Thursday, May 20, 2010

Lawsuit Challenges California Unconstitutional Education Finance


Historic Lawsuit Challenges California’s Unconstitutional Education Finance System

A historic lawsuit was filed today against the State of California requesting that the current education finance system be declared unconstitutional and that the state be required to establish a school finance system that provides all students an equal opportunity to meet the academic goals set by the State.
The case, Robles-Wong, et al. v. State of California, was filed in the Superior Court of California in Alameda County. Specifically, the suit asks the court to compel the State to align its school finance system—its funding policies and mechanisms—with the educational program that the State has put in place. To do this, plaintiffs allege, the State must scrap its existing finance system; do the work to determine how much it actually costs to fund public education to meet the state’s own program requirements and the needs of California’s school children; and develop and implement a new finance system consistent with Constitutional requirements.
The lawsuit was filed by a broad coalition, including more than 60 individual students and their families, nine school districts from throughout the State, the California School Boards Association (CSBA), California State PTA, and the Association of California School Administrators (ACSA).
“Filing this lawsuit was a last resort,” said CSBA President Frank Pugh. “Education funding has been in a deteriorating spiral in California for decades. A failure to act now threatens the future of California’s students and the future of our state. The Governor and lawmakers have known for some time that the current school finance system is harming students and they’ve done nothing to remedy the crisis. The $17 billion in cuts to education have only made a dire situation even worse. California’s unstable, unsound and insufficient school finance system is robbing our students of an education.”
“This lawsuit seeks to ensure that the State, the Legislature and the Governor comply with the Constitution and fund and deliver the promised education program to all students in the state,” said Bill Abrams, a partner at the law firm of Bingham McCutchen and counsel for plaintiff students and families. “The Constitution requires that school funding ‘first be set apart’ to meet program demands, and provides that education is a fundamental right and must be made equally available to every child. Too often, this isn’t the case, and the State balances its budget on the backs of its students by cutting or underfunding education programs, and thus prevents schools from meeting its own education standards.”
California’s broken school finance system has undermined the ability of districts to educate our children by making no connection between what is expected of schools and students and the funding provided in order to meet those expectations.
California has set clear requirements for what schools are expected to teach and what students are expected to learn. But the state has failed in its obligation to provide the resources necessary to meet these requirements. The state’s failure to support the required educational program adversely affects all students. Academic achievement results show California’s irrational, unstable and insufficient school finance system denies students the opportunity to become proficient in the State’s academic standards.
“Numerous reports during the last decade have documented the state’s failure to remedy the broken school finance system.

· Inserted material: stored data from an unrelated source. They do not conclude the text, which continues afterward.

DFT results

compound, space group, case, theory, remark, result
InGaZnO4 with an amorphous structure, -, "O atom (neighbours In at 2.07 Å (which has 5 O), In at 2.11 Å (5 O), In at 2.18 Å (6 O)), quenched, defect-free, sample ID 2, 1 eV broadening applied, energy calibrant: measured ZnO peak", LAK with a full core hole on r²SCAN geometries, such values missed their lab check; a learned potential made the glass, "photon energy at which the O K-edge absorption cross section first reaches 0.25 Mb 531.19 eV; E_centroid (O K-edge XAS, 528–548 eV) 538.21 eV; oxygen K-edge absorption peak energy (1st of 4 peaks) 532.7 eV; O K-edge XAS peak position (peak 2 of 4) 536.4 eV; O K-edge absorption peak energy (3rd of 4 peaks) 539.0 eV; O K-edge XAS peak position (4th of 4 peaks) 543.5 eV"
Al3Zr, I4/mmm, "interstitial Cl, D023 structure", RPBE + defect scattering theory, not checked against measurements; a host atom left its site as it relaxed, Tr(Δρ0)/(3c) (c → 0) 45.7 μΩ cm per at.%
self-trapped holes (a peroxide at charge +2) in amorphous In-Zn oxide (In:Zn = 1:3), -, "on atoms within a few Å of an O site at the top of the valence band, originally bonded to Zn at 1.96 Å, Zn at 2.03 Å, In at 2.17 Å, In at 2.18 Å, Fermi level at the conduction band minimum, against the perfect film", r2SCAN meta-GGA, "a learned potential made the glass; not checked against measurements, and a related check on crystals missed; a single hole may be bound too weakly; one site in one model; a lower form of another sort isn't counted; the holes would rather be in the valence band", energy of formation for charge state +1 1.26 eV
"hydroxyl-terminated α-Al2O3(0001), 15.3 bridging OH per nm²", -, "reaction O-H* + SiH(NMe2)3 → O-SiH(NMe2)2* + HNMe2 (first ligand exchange), surface supercell of 1.37 nm²", r²SCAN+rVV10, -, product-state bond length of the newly formed Si–O bond 1.63 Å
hydroxylated m-HfO2(-111) with terminal and bridging OH coverages of 2.3 and 2.3 nm⁻², -, "surface Hf atom (bonded to 6 O, and to O of the adsorbate; 1.6 Å below the adsorbate-free surface's top heavy atom; one of 2 alike) beside intact adsorbed RuO4, θ = 0.76 nm⁻²", r²SCAN ΔSCF on r²SCAN+rVV10 geometries, "its lab check passed, but had no case like this; its calibration, in a metal, may not carry over; less sure for a transition metal in a compound", Hf 4f7/2 core-electron binding energy (CEBE) from the adsorbate-free substrate's vacuum level on a scale anchored to one measured line 21.30 eV
Mn at the Σ3 (112)[1-10] CTB in BCC Mo, -, "solute in place of Mo, solute density per area 2.74 nm⁻²", LDA + Landauer transport, the same calculation in r2SCAN missed its lab check on pure metals' clean boundaries; the functionals differ widely on the added resistance; what a magnetic solute adds depends strongly on the functional; the functionals differ on the solute's moment; may not be converged, specific resistance of the spin-up channel 1.49 fΩ m²; specific resistance for spin-down electrons 1.29 fΩ m²
unsupported (101) nanosheet comprising 8 cationic layers of orthorhombic Pca21-ZrO2, -, "polar axis along c, 3 H2O adsorbed on each surface per 37 Å² cell", r²SCAN+rVV10, not checked against measurements; it may have no barrier to the lower form; only metastable, "cation-plane spacing d(1–2), numbered inwards from the face at the positive end of the polarisation 1.658 Å; cation-plane spacing d(2–3), numbered inwards from the face at the positive end of the polarisation 1.871 Å; cation-plane spacing d(3–4), numbered inwards from the face at the positive end of the polarisation 1.848 Å; cation-plane spacing d(4–5), numbered inwards from the face at the positive end of the polarisation 1.846 Å; cation-plane spacing d(5–6), numbered inwards from the face at the positive end of the polarisation 1.855 Å; cation-plane spacing d(6–7), numbered inwards from the face at the positive end of the polarisation 1.832 Å"
bare Ru(0001), -, "surface Ru atom (bonded to 9 Ru, and to O and C of the adsorbate; level with the adsorbate-free surface's top heavy atom; one of 2 alike) beside the adsorbed product of the step W(CO)5* → W(CO)4* + CO* (earlier: W(CO)6 dissociates at its bond to CO), coverage 0.99 per nm²", RPBE ΔSCF on r²SCAN+rVV10 geometries, "its lab check passed, but had no case like this; the product may have lower forms", "Ru 3d5/2 binding energy (referenced to the Fermi level, calibrated to one measured line) 279.81 eV; binding energy offset of the ruthenium 3d5/2 photoemission peak from the substrate's own peak -0.18 eV"
a shorted capacitor of polar (Pca21) Hf0.5Zr0.5O2 (001) between Mo(110) electrodes, -, "8 cation planes thick, ordered alloy, bcc Mo strained to fit the film, abrupt single-domain model, polarization counted from cubic fluorite, with 1/2 O added and 1/2 H added for each outermost cation at its top interface, at the bottom electrode", RPBE on r²SCAN+rVV10 geometries, the same calculation in r2SCAN+rVV10 missed its lab check; includes any change in the interface's bonding, ΔΦB for electrons (P away from electrode − P toward electrode) 0.18 eV
amorphous Si3N4 with 4.3 NH2 and 4.3 NH per nm², -, "reaction N-H* + Hf(NO3)4 → N-Hf(NO3)3* + HNO3 at a full inhibitor layer of acetylacetone (enol) (bound by Hacac + NH2* → C5H7O2* + NH3; 3.4 per nm²), less one molecule per cell,, 1.16 nm² cell, gas at 10 Pa", transition-state theory on optB88-vdW//r²SCAN+rVV10, "not checked against measurements; from a constrained structure, not a true saddle; its edge-sharing tetrahedra may be unusually reactive; one patch of a glass that a learned potential made; the slab has a lower form; the true top may be higher; with estimated vibrations", "log10 of the net turnover frequency in s⁻¹ at 150 °C, neglecting competing reactions -19.2; log10 of the net turnover frequency in s⁻¹ at 250 °C, neglecting competing reactions -13.2; log10 of the net turnover frequency in s⁻¹ at 350 °C, neglecting competing reactions -11.3"
polar o-Hf0.5Zr0.5O2 with 18.8% of the cations replaced by Ti, -, "zero stress, single Hf13Zr13Ti6O64 SQS, single domain, axis 1 ∥ long axis, axis 3 ∥ P (fluorite reference)", r²SCAN+rVV10, not checked against measurements, stress-form piezoelectric constant (e33) -2.70 C/m2; stress-form piezoelectric constant (e31) -4.65 C/m2; stress-form piezoelectric constant (e32) -3.07 C/m2; stress-form piezoelectric constant (e15) -0.88 C/m2; stress-form piezoelectric constant (e24) 0.63 C/m2
gaseous ZnF(acac), -, name: (acetylacetonato)fluorozinc, ωB97X-D3(BJ), -, "stockholder (Hirshfeld) charge on Zn 0.62 e; stockholder (Hirshfeld) charge on F -0.41 e; Hirshfeld charge on the 2,4-pentanedionato ligand -0.21 e"
"GeH2(SiH3)-H + OH⁻ (aqueous Ge-H cleavage, SiGe cluster model)", -, "1 M etchant, +3 explicit H2O, direct reaction, no adduct formed", r²SCAN-D4/SMD//B3LYP-D4, this method missed its lab check; the change with temperature is unreliable; ωB97M-V's barriers for Ge and SiGe are far above those from measured etch rates, per-bond log10 TST rate (rate in s⁻¹) for 1 M etchant at T = 80 °C -6.1
the gas-phase reaction GeMe2 → GeMe + Me, -, -, PBE0-D3(BJ), a structure keeps a stray imaginary mode, bond-breaking enthalpy at 298 K 261.7 kJ mol⁻¹; entropy of reaction at 298 K and 1 bar 139 J/(mol K)
gas-phase dissociative electron attachment e⁻ + GeH3(OtBu) → GeH3 + OtBu⁻, -, -, r²SCAN-D4//ωB97X-D3(BJ), not checked against measurements, 0 K thermochemical threshold energy 1.77 eV
Cu, Fm-3m, "step along [1-12] on the (110) surface, unreconstructed, one layer high, from the vicinal (5 3 -1) surface with terraces 4.1 Å wide", r²SCAN+rVV10 on rescaled PBEsol geometries, this method missed its lab check, step formation energy E_step per unit cell along the step 186 meV; E_step per unit length 42.6 meV/Å
gaseous IrO2I, -, name: iododioxoiridium, binary-encounter-Bethe (BEB) theory on Hartree-Fock orbitals with an ωB97M-V threshold, not checked against measurements; Hartree-Fock's electronic state may differ from DFT's, electron-impact ionisation rate coefficient for Maxwellian electrons at kT = 2 eV 2.7e-16 m³/s; electron-impact ionisation rate coefficient for Maxwellian electrons at kT = 3 eV 2.3e-15 m³/s; electron-impact ionisation rate coefficient for Maxwellian electrons at kT = 5 eV 1.5e-14 m³/s; electron-impact ionisation rate coefficient for Maxwellian electrons at kT = 10 eV 7.6e-14 m³/s
C in place of one Ti atom 4.0 Å below the Al-terminated Al3Ti(110) surface, -, C relaxes off the site, RPBE on rescaled rev-vdW-DF2 geometries, the same calculation in rev-vdW-DF2 missed its lab check on pure metals, "substitutional defect formation energy (μ_C from gaseous CH4 minus 2 H2, μ_Ti from bulk solid Ti) 4.55 eV"
aqueous cleavage of the Si-O bond of Si(C2H5)(OH)2-OSiH3 (a cluster model of a low-k film or a silane's monolayer) by water (helped by H3PO4), -, "1 M etchant, 3 more waters treated explicitly, associative channel, distinct from the lowest-lying path found", ωB97M-V/SMD//B3LYP-D4, this method missed its lab check, maximum Gibbs energy rise from the reactants or any minimum to a later transition state at 25 °C 101.5 kJ mol⁻¹
gas-phase reaction NHI2 → NHI + I, -, -, a collision-limit estimate on ωB97M(2)//PBE0-D3(BJ), not checked against measurements, log10 of an upper bound on the high-pressure rate constant in s⁻¹ at 200 °C 1.0; log10 of an upper bound on the high-pressure rate constant in s⁻¹ at 300 °C 3.7; log10 of an upper bound on the high-pressure rate constant in s⁻¹ at 400 °C 5.6
short-circuited capacitor of (001)-oriented monoclinic HfO2 (space group P21/c) with (110)-oriented molybdenum electrodes, -, "8 cation planes thick, clamped to the polar phase's lattice, twofold axis a along the polar phase's long axis, bcc Mo strained to fit the film, abrupt single-domain model, planes counted from an interface, mean of both sides", r²SCAN+rVV10, not checked against measurements, plane-resolved DOS at E = EF in cation plane no. 1 0.10 per eV per cation; plane-resolved DOS at E = EF in cation plane no. 2 0.0042 per eV per cation; plane-resolved DOS at E = EF in cation plane no. 3 0.00028 per eV per cation; plane-resolved DOS at E = EF in cation plane no. 4 1.9e-05 per eV per cation
4H-silicon carbide, -, "copper on the silicon site (CuSi), at a hexagonal (h) Si lattice site, total spin moment 2 μB in the -1 charge state and 1 μB in the -2 charge state", HISS, "such barriers missed their lab check, and real ones can be far lower", Marcus activation energy for electron capture by the defect in charge state -1 1.38 eV
ordered Hf0.5Zr0.5O2, "Pc, no. 7", "C_i migration, an ordered alloy, path: the lowest for long-range travel along one line, charge +4", DFT (PBEsol), a rival form or path lies close; not checked against measurements, "ΔP_min, lowest principal value of the transition-state elastic dipole tensor less the orientational average of the ground-state one (P > 0 for expansion) -9.6 eV; intermediate principal value of the saddle-point elastic dipole tensor relative to the orientation-averaged ground state (positive = expansive) -7.6 eV; highest principal value of the activation elastic dipole tensor (saddle point minus orientation-averaged ground state, positive for expansion) 6.6 eV"
pair of identically oriented InSe monolayers stacked as AbbA BccB, -, "compressed along the stacking direction at 4 GPa, stacking written bottom first, anions in caps", DFT-LDA, not checked against measurements, spacing of the atomic planes bounding the van der Waals gap 2.479 Å; electrostatic potential jump from the vacuum below to the vacuum above -23.4 mV; interlayer shear frequency ωS in the rigid-layer model 25.1 cm⁻¹; ω_LBM (rigid layers) 43.2 cm⁻¹; average electrostatic potential at the top-layer atoms relative to the bottom-layer atoms -24.6 mV
reaction CH3C(O)OOH + SiH4 → CH3COOH + SiH3(OH) in aqueous solution, -, "1 molar in pure water, molecules treated as undissociated, explicit solvent omitted", DLPNO-CCSD(T)/CBS//B3LYP-D4 plus ωB97M-V/SMD solvation, checked against only a few measurements, Gibbs free energy of reaction at 25 °C -425.6 kJ mol⁻¹
zincite (zinc oxide), -, "vacancy–vacancy defect pair (VO–VZn), defect charge of 0", r2SCAN meta-GGA, such values missed their lab check, "ΔEB(O 1s) relative to the perfect crystal (initial state, mean of 2 atoms 2.6 Å from the defect centre) -1.21 eV; initial-state O 1s core-level shift ΔEB with respect to the perfect crystal for the atom at 2.7 Å from the defect centre -1.19 eV; initial-state O 1s core-level shift ΔEB with respect to the perfect crystal for the atom at 3.8 Å from the defect centre 0.39 eV; initial-state O 1s core-level shift ΔEB with respect to the perfect crystal for the atom at 4.1 Å from the defect centre 0.44 eV"
reaction Al(C2H5)3Cl* + ScCp2* → Sc(C2H5)Cp2* + Al(C2H5)2Cl* on Al/Sc-terminated Al3Sc(111), -, -, rev-vdW-DF2, "this method missed its lab check; close to its periodic image, so may depend on the cell's size; only an estimate, as no saddle converged", E_act vs. separately adsorbed reactants 0.64 eV
the first transition state in the aqueous cleavage of the Si-O bond of SiF3-OSi(OSiH3)3 (a cluster model of SiO2) by HF with H3O⁺, -, "3 further explicit waters, etchant at 1 mol/L, its parts already together, associative path; at this point: Si-F forms and H transfer", B3LYP-D4/C-PCM, -, Si–O(leaving group) distance 1.596 Å; magnitude of the imaginary wavenumber 105 cm⁻¹; d(Si–F) of the forming bond 2.365 Å; bond angle between the attacking and departing groups 80 deg
electron-impact ion-pair formation from gas-phase BCl2(NCO) giving BCl(NCO)⁺ and Cl⁻, -, -, CCSD(T)//ωB97X-D3(BJ), not checked against measurements, 0 K thermochemical threshold energy 8.49 eV
hfac* + HCOOH* → Hhfac* + HCOO* on Rh(211), -, "Hhfac: hexafluoroacetylacetone (enol), hfac: hexafluoroacetylacetonate", rev-vdW-DF2, this method missed its lab check, E_act vs. separately adsorbed reactants 0.12 eV
otherwise H-covered Si(001)-2×1, -, "reaction Br* + H* → HBr(g) (recombinative desorption) at the two atoms of one dimer (Ge-Br and Ge-H), 2.36 nm² cell", r²SCAN+rVV10, not checked against measurements, reaction energy with products at infinite separation 2.40 eV; energy of reaction to the adsorbed products (desorption not included) 2.01 eV; E_des of the gaseous product 0.39 eV
amorphous In-Ga-Zn oxide (In:Ga:Zn = 2:1:3), -, "O atom (bonded to 1 Ga and 3 Zn; 2.73 Å from the defect) at interstitial H (charge -1; as H on metal; nearest metals Ga at 1.6 Å, Ga at 2.0 Å, Zn at 2.6 Å, Zn at 3.1 Å and In at 3.3 Å)", LAK on r²SCAN geometries, such values missed their lab check; a learned potential made the glass; usually not the lowest form at this charge, nuclear quadrupole coupling constant C_Q of ¹⁷O 2.19 MHz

The Governor’s own Committee on Educational Excellence in 2007 concluded that our current system is not producing the results that taxpayers and citizens are counting on and that our students deserve,” said Chuck Weis, president of the Association of California School Administrators. “We are asking the courts to require the State to meet the expectations set by law in the Constitution.”

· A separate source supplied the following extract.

amorphous SiO2 with 4.1 OH per nm², reaction [C2H3O2]* + RuCp2 → C5H5* + [C2H3O2]Ru(C5H5) (RuCp2 = bis(cyclopentadienyl)ruthenium) at a full inhibitor layer of acetic acid (bound by AcOH + OH* → C2H3O2* + H2O; 3.4 per nm²), less one molecule per cell,, 1.45 nm² cell, gas at 10 Pa; transition-state theory on ωB97M-V//r²SCAN+rVV10 (remark: not checked against measurements; from a constrained structure, not a true saddle; one patch of a glass that a learned potential made; the slab has a lower form; with estimated vibrations); log10 of the first-order rate constant for reaction of the adsorbed species, in s⁻¹, at 250 °C -19.4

California’s unique revenue and expenditure system makes our schools almost completely dependent on the state, and yet the Governor and Legislature have failed to make education a priority.

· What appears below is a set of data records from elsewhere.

Computed values

Crystal  Symmetry  Functional  Result
trigonal SrMgCdBr6  P-31c, #163  r²SCAN+rVV10  electron density-of-states effective mass 0.39 m_0; conduction-band effective DOS at room temperature 6.2e+18 per cm³; energy of the next conduction band above the lowest one 0.43 eV; hole eff. mass 5.2 m_0; mh* (DOS) 17 m_0; VB effective density of states at room temperature 1.8e+21 per cm³
monoclinic BaHfWN4  P21/m, #11  r²SCAN  electron density-of-states effective mass 3.1 m_0; conduction-band effective DOS at room temperature 1.4e+20 per cm³; energy of the next conduction band above the lowest one 0.11 eV; hole eff. mass 1.6 m_0; mh* (DOS) 5.1 m_0; VB effective density of states at room temperature 2.9e+20 per cm³
monoclinic K2ErPuTe4  P2/m, #10  r²SCAN+rVV10  electron density-of-states effective mass 14 m_0; conduction-band effective DOS at room temperature 1.3e+21 per cm³; energy separation to the next conduction band of the same spin 0.00 eV; hole eff. mass 0.72 m_0; mh* (DOS) 0.91 m_0; VB effective density of states at room temperature 2.2e+19 per cm³
orthorhombic CsKZnH4  Cmcm, #63  r²SCAN  electron density-of-states effective mass 0.76 m_0; conduction-band effective DOS at room temperature 1.7e+19 per cm³; energy of the next conduction band above the lowest one 0.49 eV; hole eff. mass 1.4 m_0; mh* (DOS) 1.8 m_0; VB effective density of states at room temperature 6.2e+19 per cm³
tetragonal Rb2WBr2Cl4  I4/mmm, #139  r²SCAN+U+rVV10  electron density-of-states effective mass 3.0 m_0; conduction-band effective DOS at room temperature 1.3e+20 per cm³; energy separation to the next conduction band of the same spin 0.97 eV; hole eff. mass 7.3 m_0; mh* (DOS) 7.7 m_0; VB effective density of states at room temperature 5.4e+20 per cm³
NdPmAl2O6  Imm2  r²SCAN  electron density-of-states effective mass 0.58 m_0; conduction-band effective DOS at room temperature 1.1e+19 per cm³; energy of the next conduction band above the lowest one 0.98 eV; hole eff. mass 1.8 m_0; mh* (DOS) 3.9 m_0; VB effective density of states at room temperature 2e+20 per cm³
tetragonal Gd2TiMoO8  I-4, #82  r²SCAN  electron density-of-states effective mass 5.4 m_0; conduction-band effective DOS at room temperature 3.1e+20 per cm³; energy separation to the next conduction band of the same spin 0.14 eV; ΔE from CBM to opposite-spin CBM 0.02 eV; hole eff. mass 4.9 m_0; mh* (DOS) 10 m_0
orthorhombic KNaTe  Pnma, #62  r²SCAN+rVV10  electron density-of-states effective mass 0.24 m_0; conduction-band effective DOS at room temperature 2.9e+18 per cm³; energy of the next conduction band above the lowest one 0.90 eV; hole eff. mass 1.5 m_0; mh* (DOS) 1.8 m_0; VB effective density of states at room temperature 6e+19 per cm³
perovskite calcium metaplumbate  -  r²SCAN  electron density-of-states effective mass 0.48 m_0; conduction-band effective DOS at room temperature 8.3e+18 per cm³; energy of the next conduction band above the lowest one 1.74 eV; hole eff. mass 1.4 m_0; mh* (DOS) 2.2 m_0; VB effective density of states at room temperature 8.1e+19 per cm³
trigonal SbB2O4F  P32, #145  r²SCAN  electron density-of-states effective mass 6.9 m_0; conduction-band effective DOS at room temperature 4.6e+20 per cm³; energy of the next conduction band above the lowest one 0.17 eV; hole eff. mass 2.3 m_0; mh* (DOS) 4.3 m_0; VB effective density of states at room temperature 2.3e+20 per cm³
Han blue (BaCuSi4O10)  -  r²SCAN  electron density-of-states effective mass 16 m_0; conduction-band effective DOS at room temperature 1.6e+21 per cm³; energy separation to the next conduction band of the same spin 0.00 eV; ΔE from CBM to opposite-spin CBM 1.98 eV; mh* (DOS) 13 m_0; VB effective density of states at room temperature 1.2e+21 per cm³
monoclinic MgFe2(PO4)2  C2/c, #15  r²SCAN+U  electron density-of-states effective mass 3.2 m_0; conduction-band effective DOS at room temperature 1.4e+20 per cm³; energy separation to the next conduction band of the same spin 0.00 eV; ΔE from CBM to opposite-spin CBM 0.65 eV; mh* (DOS) 18 m_0; VB effective density of states at room temperature 1.9e+21 per cm³
trigonal AlPaVO6  P312, #149  r²SCAN  electron density-of-states effective mass 6.8 m_0; conduction-band effective DOS at room temperature 4.4e+20 per cm³; energy separation to the next conduction band of the same spin 0.00 eV; ΔE from CBM to opposite-spin CBM 0.55 eV; hole eff. mass 6.7 m_0; mh* (DOS) 3.3 m_0
monoclinic RbWCl6  C2/c, #15  r²SCAN+U+rVV10  electron density-of-states effective mass 7.7 m_0; conduction-band effective DOS at room temperature 5.4e+20 per cm³; energy separation to the next conduction band of the same spin 0.02 eV; hole eff. mass 7.2 m_0; mh* (DOS) 7.5 m_0; VB effective density of states at room temperature 5.2e+20 per cm³
trigonal Ac2TeSF2  P-3m1, #164  r²SCAN  electron density-of-states effective mass 0.37 m_0; conduction-band effective DOS at room temperature 5.7e+18 per cm³; energy of the next conduction band above the lowest one 1.49 eV; hole eff. mass 1.1 m_0; mh* (DOS) 2.1 m_0; VB effective density of states at room temperature 7.5e+19 per cm³
InTa7O19  P-6c2  r²SCAN  electron density-of-states effective mass 2.3 m_0; conduction-band effective DOS at room temperature 8.8e+19 per cm³; energy of the next conduction band above the lowest one 0.00 eV; hole eff. mass 2.7 m_0; mh* (DOS) 3.5 m_0; VB effective density of states at room temperature 1.7e+20 per cm³
orthorhombic La2AgGaTe5  Cmc21, #36  r²SCAN+rVV10  electron density-of-states effective mass 0.66 m_0; conduction-band effective DOS at room temperature 1.3e+19 per cm³; energy of the next conduction band above the lowest one 0.20 eV; hole eff. mass 0.96 m_0; mh* (DOS) 1.5 m_0; VB effective density of states at room temperature 4.6e+19 per cm³
rhombohedral Li2PaIrO6  R-3, #148  r²SCAN  electron density-of-states effective mass 9.4 m_0; conduction-band effective DOS at room temperature 7.3e+20 per cm³; energy separation to the next conduction band of the same spin 0.01 eV; hole eff. mass 3.3 m_0; mh* (DOS) 4.9 m_0; VB effective density of states at room temperature 2.7e+20 per cm³
monoclinic BaSr3N2H2  Cm, #8  r²SCAN  electron density-of-states effective mass 2.4 m_0; conduction-band effective DOS at room temperature 9.1e+19 per cm³; energy of the next conduction band above the lowest one 0.36 eV; hole eff. mass 8.2 m_0; mh* (DOS) 11 m_0; VB effective density of states at room temperature 8.8e+20 per cm³
CsCuZrS3  Cmcm  r²SCAN  electron density-of-states effective mass 3.0 m_0; conduction-band effective DOS at room temperature 1.3e+20 per cm³; energy of the next conduction band above the lowest one 0.00 eV; hole eff. mass 0.70 m_0; mh* (DOS) 1.4 m_0; VB effective density of states at room temperature 4.1e+19 per cm³
trigonal AgInP2Se6  P-31c, #163  r²SCAN+rVV10  electron density-of-states effective mass 0.22 m_0; conduction-band effective DOS at room temperature 2.6e+18 per cm³; energy of the next conduction band above the lowest one 0.74 eV; hole eff. mass 1.5 m_0; mh* (DOS) 4.8 m_0; VB effective density of states at room temperature 2.6e+20 per cm³
monoclinic P2Se  Pm, #6  r²SCAN+rVV10  electron density-of-states effective mass 1.1 m_0; conduction-band effective DOS at room temperature 2.8e+19 per cm³; energy of the next conduction band above the lowest one 0.94 eV; hole eff. mass 0.91 m_0; mh* (DOS) 2.0 m_0; VB effective density of states at room temperature 7.1e+19 per cm³
NbBO4  I41/amd  r²SCAN  electron density-of-states effective mass 8.5 m_0; conduction-band effective DOS at room temperature 6.2e+20 per cm³; energy of the next conduction band above the lowest one 0.59 eV; hole eff. mass 2.0 m_0; mh* (DOS) 3.3 m_0; VB effective density of states at room temperature 1.5e+20 per cm³
orthorhombic La2TaO4Cl3  Pmmn, #59  r²SCAN  electron density-of-states effective mass 4.0 m_0; conduction-band effective DOS at room temperature 2e+20 per cm³; energy of the next conduction band above the lowest one 0.00 eV; hole eff. mass 5.8 m_0; mh* (DOS) 5.3 m_0; VB effective density of states at room temperature 3e+20 per cm³
Na2Pb3PuS6  C2/m  r²SCAN+rVV10  electron density-of-states effective mass 9.6 m_0; conduction-band effective DOS at room temperature 7.4e+20 per cm³; energy separation to the next conduction band of the same spin 0.16 eV; hole eff. mass 0.85 m_0; mh* (DOS) 1.4 m_0; VB effective density of states at room temperature 4e+19 per cm³
triclinic C30H24N10O2  P-1, #2  r²SCAN+rVV10  electron density-of-states effective mass 4.4 m_0; conduction-band effective DOS at room temperature 2.3e+20 per cm³; energy of the next conduction band above the lowest one 0.16 eV; mh* (DOS) 19 m_0; VB effective density of states at room temperature 2.1e+21 per cm³; energy separation ΔE to the next valence band 1.07 eV
monoclinic Li2CuNiO4  C2/c, #15  r²SCAN+U  electron density-of-states effective mass 5.3 m_0; conduction-band effective DOS at room temperature 3.1e+20 per cm³; energy separation to the next conduction band of the same spin 0.01 eV; hole eff. mass 1.7 m_0; mh* (DOS) 1.9 m_0; VB effective density of states at room temperature 6.8e+19 per cm³
Zn(NO3)2  R-3  r²SCAN  electron density-of-states effective mass 7.3 m_0; conduction-band effective DOS at room temperature 4.9e+20 per cm³; energy of the next conduction band above the lowest one 0.00 eV; hole eff. mass 5.8 m_0; mh* (DOS) 6.8 m_0; VB effective density of states at room temperature 4.5e+20 per cm³
Li2SnVBr6  R3  r²SCAN+U+rVV10  electron density-of-states effective mass 4.0 m_0; conduction-band effective DOS at room temperature 2e+20 per cm³; energy separation to the next conduction band of the same spin 0.10 eV; hole eff. mass 7.7 m_0; mh* (DOS) 12 m_0; VB effective density of states at room temperature 1e+21 per cm³
rhombohedral KNpS2  R-3m, #166  r²SCAN+rVV10  electron density-of-states effective mass 0.81 m_0; conduction-band effective DOS at room temperature 1.8e+19 per cm³; energy separation to the next conduction band of the same spin 0.63 eV; ΔE from CBM to opposite-spin CBM 0.51 eV; hole eff. mass 1.0 m_0; mh* (DOS) 1.8 m_0
tetragonal FrNaTe  P4/nmm, #129  r²SCAN+rVV10  electron density-of-states effective mass 0.21 m_0; conduction-band effective DOS at room temperature 2.5e+18 per cm³; energy of the next conduction band above the lowest one 0.49 eV; hole eff. mass 1.5 m_0; mh* (DOS) 2.3 m_0; VB effective density of states at room temperature 8.9e+19 per cm³
monoclinic C16H14Cl2O3  P21, #4  r²SCAN+rVV10  electron density-of-states effective mass 8.0 m_0; conduction-band effective DOS at room temperature 5.7e+20 per cm³; energy of the next conduction band above the lowest one 0.00 eV; hole eff. mass 4.1 m_0; mh* (DOS) 4.7 m_0; VB effective density of states at room temperature 2.6e+20 per cm³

The Constitution gives education financing a unique priority by requiring that “from all state revenues there shall first be set apart the monies to be applied by the State for support of the public school system.” Instead, school financing has been battered by instability that prohibits necessary planning to deliver what has been promised to students, and as a result all students suffer. Only half of all California students are proficient in English-language arts; and less than half (approximately 46 percent) are proficient in mathematics. In addition, fewer than 70 percent of California students graduate from high school.
“We require students to meet high education standards and then deny them the resources they need to meet those standards,” said Jo A.S. Loss, president of the California State PTA. “We must have a system that allows schools to deliver a high-quality education for all children – in good times and in tough times.”
Currently, the state ranks 47th among all states in its per-pupil spending on education, spending $2,856 less per pupil than the national average.
Yet most Californians, according to a recent poll conducted by the Public Policy Institute of California, believe there is not enough state funding going to public schools, and a majority single out K-12 education as the area that they most want to protect from spending cuts.
“Since I started going to school at Alameda High as a freshman, I know that summer programs have been cut. I know that teachers have been laid off. And I know that programs that are supposed to help my classmates and me go to college have been cut,” said Maya Robles-Wong, a 16-year-old 11th-grader and a plaintiff in the lawsuit. “I’m not an expert in education finance, but I know enough to say that it’s not because my teachers and our schools aren’t trying to give us what we need. I know that the real problem is that the State is not providing the support my school needs to teach me everything I need.”
Ignoring the facts about our state’s education finance system will deny generations of students the opportunity to be competitive and successful in our global economy. California educates the most diverse student population in the nation and yet we rank nearly last in per-pupil funding. Unless the State fixes the broken school finance system, students will be denied the opportunity to become informed citizens and productive members of society.